What happens when Table C (Or some other D,E, .... gets added)
In the situation
SELECT *
FROM A JOIN B
ON A.AId = B.AId
JOIN C ON C.BId = B.BId
What is C joining to? - is it that B table (and the values therein)? Or is it some other temporary result set that is the result of the A+B Join that the C table is joined to?
[The implication being not all values that are in the B table will necessarily be in the temporary result set A+B based on the join condition for A,B]
A specific (and fairly contrived) example of why I am asking is because I am trying to understand behaviour I am seeing in the following:
Tables
Account (AccountId, AccountBalanceDate, OpeningBalanceId, ClosingBalanceId)
Balance (BalanceId)
BalanceToken (BalanceId, TokenAmount)
Where:
Account->Opening, and Closing Balances are NULLABLE
(may have opening balance, closing balance, or none)

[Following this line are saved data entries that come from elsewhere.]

CdBe2S2Se [C222] / PBEsol / static dielectric constant ε_0: 16.8
scandium vanadium boride (ScVB4) [P6/mmm] / PET-MAD-S 1.6 (machine-learned potential) / lowest q = 0 optical phonon frequency ν_opt (minus sign if imaginary): 253.7 cm⁻¹
Na3In3SeS5 [P31m] / HSE06 (remark: doubtful: it includes the strain energy of another functional's geometry) / ΔE_mix vs. P-3m1 NaInSe2 and P-3m1 NaInS2: 4.434 meV/atom
MgZn3S2Te2 [Amm2] / r²SCAN / volume per atom: 24.8 Å³ per atom
Hf-Pt-Ni compound HfPt2Ni [I4/mmm] / rev-vdW-DF2 / volume per atom: 15.2 Å³ per atom
copper silicide (Cu2Si) [P-62m] / MACE-MPA-0 (machine-learned potential) / heat of formation: -0.01 eV/atom
Ti-Ta-Ru-Al compound TiTaRu4Al2 [P4/mmm] / PBEsol / density of states within about 0.2 eV of the Fermi energy: 0.622 states/eV per atom / G_H: 113.9 GPa / aggregate Young's modulus Y (VRH): 295.4 GPa / elastic stiffness c11: 393.8 GPa / elastic stiffness c12: 166.5 GPa / elastic stiffness c13: 167.3 GPa
SnSi5C6 [C222] / r²SCAN+rVV10 / m_h* (harmonic average over directions): 0.498 m_e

Crystal	Symmetry	Case	Functional	Remark	S at carrier concentration 1e+18 cm⁻³ and T = 600 K [μV/K]	S at carrier concentration 1e+19 cm⁻³ and T = 600 K [μV/K]	S at carrier concentration 1e+20 cm⁻³ and T = 600 K [μV/K]	S at carrier concentration 1e+21 cm⁻³ and T = 600 K [μV/K]
O7Pb3Ti2	I4/mmm	mobile holes (h⁺)	HSE06 + SOC	-	604	406	210	61
Li3VO4·6H2O	R3	mobile holes (h⁺)	r2SCAN + SOC	The holes are so heavy that they may hop rather than move in bands, which the calculation assumes	874	676	478	277
TiP2O7	Pa-3	electrons	r2SCAN + SOC	-	-729	-531	-334	-146
CaMgPSbSr	Cmc2_1	mobile holes (h⁺)	HSE06 + SOC	-	589	392	206	70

Simulation summary

[ωB97M-V/SMD//B3LYP-D4] cleavage of the Ge-H bond in GeH(GeH3)2-H (Ge cluster model) by aqueous HF2⁻, 6 further explicit waters, etchant at 1 mol/L, direct path with no adduct (remark: this method missed its lab check): Gibbs energy of the reactant complex relative to the separated reactants (25 °C) = 31.5 kJ/mol, Gibbs energy of the transition state relative to the separated reactants (Ge-F forms, Ge-H breaks and H transfer, 25 °C) = 135.9 kJ/mol, Gibbs energy of the product complex relative to the separated reactants (25 °C) = 21.4 kJ/mol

Balance->BalanceToken is 1:m - a balance could consist of many tokens
Conceptually, Closing Balance of a date, would be tomorrows opening balance
If I was trying to find a list of all the opening and closing balances for an account
I might do something like
SELECT AccountId
, AccountBalanceDate
, Sum (openingBalanceAmounts.TokenAmount) AS OpeningBalance
, Sum (closingBalanceAmounts.TokenAmount) AS ClosingBalance
FROM Account A
LEFT JOIN BALANCE OpeningBal
ON A.OpeningBalanceId = OpeningBal.BalanceId
LEFT JOIN BALANCE ClosingBal
ON A.ClosingBalanceId = ClosingBal.BalanceId
LEFT JOIN BalanceToken openingBalanceAmounts
ON openingBalanceAmounts.BalanceId = OpeningBal.BalanceId
LEFT JOIN BalanceToken closingBalanceAmounts
ON closingBalanceAmounts.BalanceId = ClosingBal.BalanceId
GROUP BY AccountId, AccountBalanceDate
Things work as I would expect until the last JOIN brings in the closing balance tokens - where I end up with duplicates in the result.
[I can fix with a DISTINCT - but I am trying to understand why what is happening is happening]
I have been told the problem is because the relationship between Balance, and BalanceToken is 1:M - and that when I bring in the last JOIN I am getting duplicates because the 3rd JOIN has already brought in BalanceIds multiple times into the (I assume) temporary result set.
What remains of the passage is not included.